Whiteley had been one of several Royal Marine commandants-general in the 1970s who had given emphasis to cold-climate training: Norway’s challenging terrain was found to be just the thing to replace the tropical seas and jungles that the fading-away of Britain’s empire now precluded her armies from training in.
As supreme commander, Whiteley still kept a close eye on the equipment a modern commando unit needs: when ageing snow vehicles let British troops down in a Nato exercise at Storfjord in 1978, he visited, agreed the position was “a bad one”, and sought fast replacement.
A way with getting people to talk, and an inventiveness in using machines to help men marked Whiteley’s apogee as a commando officer in the field – just as much as it was to do later in his highest appointment as a general. In Borneo during the 1960s Indonesian confrontation, as lieutenant-colonel of 42 Commando Royal Marines, he entranced villagers in the former British territory of Sarawak, by then part of Malaysia, by taking with him a small orphaned bear that he had rescued from trappers – and by this distraction he winkled out crucial intelligence.
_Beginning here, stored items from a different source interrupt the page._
{"formula": "TaPd6Sb", "sg": "P4/mmm, no. 123", "xc": "TASK", "computed band gap [eV]": 0.00}
{"formula": "CaVO2H", "sg": "P4/mmm, no. 123", "xc": "HSE06", "remark": "not the ground state; doubtful", "computed band gap [eV]": 0.00}
{"formula": "SiC2N4", "sg": "Pn-3m, no. 224", "case": "external pressure of 3 GPa", "xc": "HSE06", "computed band gap [eV]": 5.56}
{"formula": "Ga6ScAlO12", "sg": "R-3, no. 148", "xc": "HSE06", "computed band gap [eV]": 4.71}
{"formula": "CaCdOS", "sg": "P6_3mc, no. 186", "case": "lattice parameters set to CaCdOSe values", "xc": "r2SCAN", "computed band gap [eV]": 2.08}
{"formula": "orthorhombic antimony trisulfide", "xc": "PBEsol+D3(BJ)", "computed band gap [eV]": 1.24, "lab value": "band gap 1.7 eV (orthorhombic stibnite, single crystal, optical absorption)"}
{"formula": "wurtzite magnesium telluride", "sg": "P6_3mc, no. 186", "xc": "HSE06", "computed band gap [eV]": 3.30, "lab value": "band gap 3.49 eV (β, wurtzite, direct)"}
{"formula": "CaLaPdZn2", "sg": "Imm2", "xc": "HSE06", "computed band gap [eV]": 0.00}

Crystal & System & Theory & Remark & Result \\
\hline
substitutional Mo (Si site, 4.2 Å deep) in Si-terminated RhSi(011) (MnP prototype) & unit cell with b < a < c & rev-vdW-DF2 & a whole plane shifted sideways, so it may depend on the slab's size & z(Mo) − z(top atoms of clean surface) -4.21 angstrom; off-site displacement of Mo 0.47 angstrom; shortest Mo–Rh distance 2.40 angstrom; shortest Mo–Si distance 2.75 angstrom; net Bader charge of Mo 0.93 e; maximum displacement of the host atoms 0.53 angstrom \\
Mo in place of one Si atom 4.4 Å below the Si-terminated C54-TiSi2(111) surface & axes a < b < c & rev-vdW-DF2 & the clean surface is partly reconstructed & z(Mo) − z(top atoms of clean surface) -4.45 angstrom; off-site displacement of Mo 0.26 angstrom; shortest Mo–Si distance 2.53 angstrom; shortest Mo–Ti distance 2.56 angstrom; net Bader charge of Mo -0.19 e; maximum displacement of the host atoms 0.17 angstrom \\
Mo in place of one Ru atom 4.6 Å below the Ru(10-10) surface & - & rev-vdW-DF2 & - & z(Mo) − z(top atoms of clean surface) -4.58 angstrom; off-site displacement of Mo 0.01 angstrom; shortest Mo–Ru distance 2.66 angstrom; net Bader charge of Mo 0.75 e; maximum displacement of the host atoms 0.03 angstrom \\
substitutional molybdenum impurity on a host site 0.7 Å below the stepped (211) face of iridium & - & rev-vdW-DF2 & - & z(Mo) − z(top atoms of clean surface) -0.72 angstrom; off-site displacement of Mo 0.04 angstrom; shortest Mo–Ir distance 2.61 angstrom; net Bader charge of Mo 1.03 e; maximum displacement of the host atoms 0.05 angstrom \\
Mo substituting for one Ta atom at a depth of 3.3 Å in Si-terminated TaSi$_2$(10$\bar{1}$2) & - & rev-vdW-DF2 & - & z(Mo) − z(top atoms of clean surface) -3.35 angstrom; off-site displacement of Mo 0.05 angstrom; shortest Mo–Si distance 2.56 angstrom; net Bader charge of Mo 0.22 e; maximum displacement of the host atoms 0.10 angstrom \\
one molybdenum atom incorporated on the tungsten sublattice of tetragonal WSi$_2$ at 1.2 Å below the silicon-terminated (112) face & - & rev-vdW-DF2 & - & z(Mo) − z(top atoms of clean surface) -1.21 angstrom; off-site displacement of Mo 0.00 angstrom; shortest Mo–Si distance 2.52 angstrom; net Bader charge of Mo 0.15 e; maximum displacement of the host atoms 0.17 angstrom \\
substitutional Mo at a top-layer Al site of the Al-terminated θ-CuAl$_2$(001) surface & Mo moves off-site on relaxation & rev-vdW-DF2 & run without spin, though it may be magnetic & z(Mo) − z(top atoms of clean surface) -0.27 angstrom; off-site displacement of Mo 1.03 angstrom; shortest Mo–Al distance 2.54 angstrom; shortest Mo–Cu distance 2.84 angstrom; net Bader charge of Mo -1.13 e; maximum displacement of the host atoms 0.96 angstrom \\
Mo in place of one Rh atom 1.2 Å below the Rh(110) surface & - & rev-vdW-DF2 & - & z(Mo) − z(top atoms of clean surface) -1.15 angstrom; off-site displacement of Mo 0.05 angstrom; shortest Mo–Rh distance 2.57 angstrom; net Bader charge of Mo 0.98 e; maximum displacement of the host atoms 0.05 angstrom \\
Mo_Ni defect 0.2 Å beneath the Al/Ni-terminated (110) surface of NiAl & - & rev-vdW-DF2 & - & z(Mo) − z(top atoms of clean surface) 0.04 angstrom; off-site displacement of Mo 0.24 angstrom; shortest Mo–Al distance 2.58 angstrom; shortest Mo–Ni distance 2.91 angstrom; net Bader charge of Mo -1.49 e; maximum displacement of the host atoms 0.11 angstrom \\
Simulation summary

Ti2Ag (I4/mmm), +2% [100] uniaxial strain, lateral dimensions fixed / rSCAN / density of states within about 0.2 eV of the Fermi level: 0.595 states/eV per atom / mean Fermi velocity: 3.666 10⁵ m/s / energy relative to the unstrained cell: 4.022 meV/atom / uniaxial stress, positive in tension: 3.936 GPa
BaPt2Li4 (I4/mmm), on the lattice of BaPt2Au4 / mBEEF / density of states within about 0.2 eV of the Fermi level: 0.559 states/eV per atom
Ba3SrO4 (Pm-3m) / DFT (r2SCAN) / lowest optical phonon at the zone centre (negative if imaginary): -78.52 cm⁻¹ / mean electronic relative permittivity: 3.800 / long-wavelength refractive index (mean over directions): 1.949 / birefringence (extraordinary less ordinary index): 0.000
Be2Hg2Se3S (Pm) / DFT (r2SCAN) / hole mass (harmonic mean over directions): 0.341 m_e / highest zone-centre vibration of the computed cell: 546.6 cm⁻¹
Cs2Li4Br5Cl (I-42m) / hybrid DFT (HSE06) (remark: without LO-TO splitting) / highest zone-center phonon: 366 cm-1
K3RbGe2As4 (Cm), +2% [100] uniaxial strain, lateral dimensions fixed / DFT (PBEsol) / lowest optical phonon at the zone centre (negative if imaginary): 56.17 cm⁻¹
HfZr3S2Se4Te2 (Cm) / r2SCAN+D3(BJ) / formation energy: -1.50 eV/atom
SnGe7 (I-42m) / GFN1-xTB (tight binding) / density of states within about 0.2 eV of the Fermi level: 0.023 states/eV per atom
NaCs4NBr2 (R-3m) / MACE-MPA-0 (machine-learned potential) / volume: 41.9 Å³/atom
BaTa2O6 (C2/m) / r2SCAN+D3(BJ)-ATM / electron effective mass: 1.10 m_e
HfTiMoCu (F-43m) / r2SCAN+rVV10 / volume: 16.0 Å³/atom
Cs2SiP2 (Ibam), lattice parameters set to Cs2GeP2 values / DFT (PBEsol) (remark: without LO-TO splitting) / highest zone-center phonon: 448 cm-1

Simulation summary

Compound	Symmetry	System	Method	Remark	Result
CaFe6As4	P-6m2	-	r2SCAN	-	d ln μ/d ln V of the magnetic moment μ 0.95; bulk modulus under hydrostatic loading 80.9 GPa
C8H14O10	P21/c	-	r2SCAN+rVV10	-	mh* (∥ b) 12 m0; hole eff. mass (6° from bc-plane normal) 18 m0; mh* (6° from c) 24 m0
FrTaN2	I-42d	-	r2SCAN	-	energy spacing of the two uppermost valence bands 0.00 eV
BaNiAl	P213	-	r2SCAN	-	shortest Ni–Al distance 2.41 Å; shortest Ba–Ni distance 2.89 Å
ZrNiCuZn	F-43m	-	r2SCAN	metallic, and in good metals electrons carry most of the heat	Pugh's ratio B/G 4.60; longitudinal sound velocity 4.84 km/s; shear-wave speed cs 1.99 km/s; average speed of sound 2.25 km/s; characteristic Debye temperature Θ 276 K; minimum lattice thermal conductivity κ_min 0.83 W/(m·K)
Sn3Sb	P4/mmm	Sb-121 Moessbauer spectrometry	r2SCAN+rVV10	-	δIS (Sb, rel. to InSb) -1.54 mm/s; e²qQ for Sb -0.41 mm/s
CuHf2F11	C2/c	-	HSE06	-	theoretical minimum direct energy gap 2.85 eV; theoretical band gap including spin-orbit coupling 2.85 eV
WTe3O12	P-1	-	r2SCAN	-	electric field gradient (EFG) Vzz at tungsten nuclei -3.93 ×10²¹ V/m²; asymmetry parameter of the electric field gradient at W 0.50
DFT results

Crystal, Symmetry, Case, Method, Dilatation ΔV/V [%]
rhombohedral MoTiCSi, R3m, P = 6 GPa, r2SCAN, -3.033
crystal & symmetry & functional & calculated VBM–CBM gap [eV] & observed \\
\hline
Sr32Ge7RuN32 & C2 & r2SCANh & 0.61 & - \\
TlZnOF$_3$ & Pmn2$_1$, No. 31 & DFT-HSE06 & 2.02 & - \\
Li8Ge2TeSe7 & Pm & r2SCAN+rVV10 & 2.11 & - \\
LaCu$_{12}$Zn$_5$AlGe$_5$Se$_{24}$ & C2, No. 5 & DFT-HSE06 & 0.73 & - \\
Mg2RuCl6 & C2/m & DFT-HSE06 & 3.64 & - \\
In$_{11}$Ga$_{12}$Sn$_2$P$_{23}$ & P3m1, No. 156 & DFT-HSE06 & 0.80 & - \\
BaIn$_2$Se$_4$ & Pnma, No. 62 & DFT-HSE06 & 1.22 & BaIn2Se4 (Fddd): band gap = 2.62 eV (single crystal, 11 K, optical energy gap) \\
Ti$_5$Fe$_4$In$_2$ & Cmmm, No. 65 & DFT-r2SCAN & 0.00 & - \\
Ru3BiSb5 & P21 & DFT-HSE06 & 0.43 & - \\
MnFeVSb$_2$(PO$_4$)$_6$ & R3, No. 146 & r2SCAN+U & 1.41 & - \\
GaSi2O4(AsO4) & P32 & DFT-HSE06 & 5.52 & - \\
Chevrel-phase MgMo3Se4 & P-1 & DFT-r2SCAN & 1.23 & - \\
Ag2ZrO3 & C2/m & DFT-HSE06 & 2.78 & - \\
TiV$_2$O$_6$ & P4$_2$/mnm, No. 136 & r2SCAN+U & 0.75 & - \\
rhombohedral Sb & - & r2SCAN+rVV10 & 0.00 & Sb (amorphous): band gap = 0.1 eV \\
LiGdMo$_2$O$_8$ & P2/c, No. 13 & DFT-HSE06 & 4.41 & - \\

He also deployed helicopters to assist infantry, as when he led 42 Commando in Operation Lively Cricket against Indonesian attackers at Sedjingan who had in five months mortared 42 Cdo’s L Company at Biawak eight times. This, part of an Indonesian incursion into the Tebedu border area , was overcome in 1966.
When 42 Cdo left Borneo in May 1966, Whiteley accepted an ornate shield from Sarawak’s government as a token of appreciation of his work, and in return he presented the country’s forestry minister, representing the chief minister, with a commando dagger.
Whiteley had by this time already impressed the director of operations in Borneo from 1962-65, Major-General (later General Sir) Walter Walker, and six years later would find himself sought out to be Walker’s chief of staff at Kolsas when Walker was Nato Afnorth supreme commander. Walker retired in 1972, and Whiteley stayed on as chief of staff at Kolsas until 1975.
Whiteley, who in the 1960s was on the directing staff of the Staff College at Camberley, was promoted brigadier in 1968, and, in a second stint in the Far East, commanded 3 Commando Brigade at Singapore.
Earlier in his career, Whiteley had been decorated OBE in 1960 while stationed at Malta, for assisting with police work during anti-British riots following the resignation of Maltese Prime Minister Dom Mintoff (Independent obituary, 22 August 2012). Mintoff had demanded full British citizenship for the island’s inhabitants; Britain had refused.
After his retirement from the Royal Marines in 1979, Whiteley was appointed Lieutenant Governor of Jersey, a post in which he stayed until 1984. One of his visitors, a fellow dog-lover, was Queen Elizabeth the Queen Mother.
Later in his retirement, however, Whiteley abandoned politesse to speak out against Britain’s continuing defence cuts. He warned in 2010 that government plans would mean a decade without a credible aircraft carrier force: “For 10 years we shan’t be able to carry out any amphibious operations where there is any threat from the air”.
Whiteley, the son of an Essex accountant, was educated at Bembridge School on the Isle of Wight. At the outbreak of the Second World War, having just begun studies in English at King’s College, London University, Whiteley was rejected in his attempt to join the RAF because of colour-blindness. He sat a special entry examination for the Royal Marines in which he came top, and served as a gunner in the New Zealand Navy ship Gambia in the Pacific.
In 1948 he married Nancy Clayden, who with their two sons and two daughters survives him.
ANNE KELENY
Peter John Frederick Whiteley, senior military officer: GCB (1979), KCB (1976), OBE (1960); born Stansted Mountfitchet, Essex 13 December 1920; married 1948 Nancy Vivian Clayden (two sons, two daughters); died Devon 2 February 2016.